By Mannix Porterfield
Taking his cue from Gov. Earl Ray Tomblin’s safety directive last week to West Virginia coal operators, Sen. Clark Barnes says it’s time for a “stand down” within the Division of Highways over road accidents that are costing taxpayers millions each year.
Last week, Tomblin issued an executive order to coal owners for a one-hour safety refresher, after a Raleigh County mine was the scene of a second fatal accident over a nine-day span.
Barnes told the Senate Transportation and Infrastructure Committee that some key personnel within the DOH need to appear before the panel to explain why so many accidents involving its workers and equipment are occurring across the state.
“It was brought to my attention that we had a number of accidents last year within the DOH,” Barnes said, holding up a thick sheaf of papers detailing some of the crashes, some with photographs to illustrate them.
One photo, actually from a wreck in 2006, depicted a vehicle’s top sheared off when a driver struck a bridge without a proper clearance, and a loader came off the trailer in the Moundsville area.
The woman driving the car escaped death and gave birth to a child while stranded in her wrecked car, Barnes said.
“It’s not uncommon,” he said of accidents that entail DOH equipment and civilian vehicles.
“Another picture is of someone who failed to make it under the bridge and blamed it on the equipment division for not telling them how high the equipment was or providing them a ruler to measure it with.”
Barnes told the committee he wants the heads of the equipment, training and safety divisions in the DOH to answer questions from the senators. That done, he might eventually want Transportation Secretary Paul Mattox to appear, the senator said.

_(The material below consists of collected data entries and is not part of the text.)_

Simulation summary

## Au5Sn in P-1
HSE results
theoretical electronic band gap: 0.00 eV
experimental value: Au5Sn (R32): band gap = 0 eV (a metal, no gap)

## ferroelectric LiNbO3
HSE results
theoretical electronic band gap: 5.04 eV
experimental value: optical gap = 3.85 eV (optical absorption)

## Ga2SSe in P3m1
DD-PBE0 results
theoretical electronic band gap: 2.38 eV

## K2SrSnTe4 in I-42m, +1.5% uniaxial strain along [100]
EV93 results
theoretical electronic band gap: 1.37 eV

## CCdN2 in R-3m, (0001) biaxial strain, ε = -0.5%
rev-vdW-DF2 results
theoretical electronic band gap: 2.21 eV

## Pd5Zn2Cu in I4/mmm
HSE results
theoretical electronic band gap: 0.00 eV

## AlB2-type B2Mg, shear strain of +1.5% between the [1-100] and [11-20] directions
WC results
theoretical electronic band gap: 0.00 eV
experimental value: unstrained B2Mg (P6/mmm): band gap = 0 eV (a metal, no gap)

## ScGa2AlN4 in P-42m, -2.4% biaxial strain in the (100) plane
GGA-PBEsol results
theoretical electronic band gap: 2.59 eV

## SnPbSi2O8 in C2/m
GGA-PBEsol results
theoretical electronic band gap: 0.95 eV

## La2Zr2O7 in C2/m
HSE results
theoretical electronic band gap: 5.64 eV

## Sr2MgAlIn2 in Cm, +0.75% uniaxial strain along [010]
GGA-PBEsol results
theoretical electronic band gap: 0.00 eV

## C4CdHgN4S4 in I-4, at the lattice parameters of HgZnC4N4S4
GGA-PBEsol results
theoretical electronic band gap: 2.72 eV
experimental value: unstrained C4CdHgN4S4 (I-4): band gap = 3.27 eV

## AlS in R-3m
HSE06+D3(BJ) results
theoretical electronic band gap: 1.97 eV

## AgGa2Zr in P4/mmm, (001)-plane biaxial strain: +3%, cell clamped out of plane
HSE results
theoretical electronic band gap: 0.00 eV

## S2Sn in R-3m
rev-vdW-DF2 results
theoretical electronic band gap: 0.91 eV
experimental value: S2Sn (berndtite, P-3m1): band gap = 2.1 eV

## AgLiTe in Pnma
HISS results
theoretical electronic band gap: 1.93 eV

## I2Sr in P-62m
LDA results
theoretical electronic band gap: 2.80 eV

## Ge2RhZn3Zr3 in P-62m
HSE results
theoretical electronic band gap: 0.00 eV

## KNaBaSn in F-43m
B1WC results
theoretical electronic band gap: 1.36 eV

## GaIn3S2Se2 in R3m, uniaxial strain ∥ [11-20]: +3%, transverse dimensions constant
rVV10 results
remark: doubtful: the gap is so narrow that the bands may be crossed or inverted
theoretical electronic band gap: 0.13 eV

## Co3Ge2Sn in P6/mmm
PBEsol+DMFT results
theoretical electronic band gap: 0.00 eV

## As2W in C2/m
MS-B86bl results
theoretical electronic band gap: 0.00 eV

## FePtRhV in Pmmm, +1% uniaxial strain parallel to [001]
optB88-vdW results
remark: doubtful
theoretical electronic band gap: 0.00 eV

## Cu3Ni2Ru in P3m1
optB88-vdW results
theoretical electronic band gap: 0.00 eV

“Let’s look at safety and training,” he said.
“A lot of accidents have to do with trailers where the load is secure but the trailer upsets with the load still chained to it. It starts swaying. The equipment divisions says the drivers are not trained to use the special trailer.”
Drivers aren’t properly instructed in using the lever for the trailer brake and cannot prevent the swaying, and once that occurs, the driver loses control and the vehicle jackknifes, he said.
“It’s costing us millions of dollars a year in equipment damage and replacement,” Barnes said.
“Maybe it’s time for us to do a ‘stand down’ at the DOH and take care of this issue. I’ve been informed that we have a training center but they’re not going out to the various counties to ensure the training.”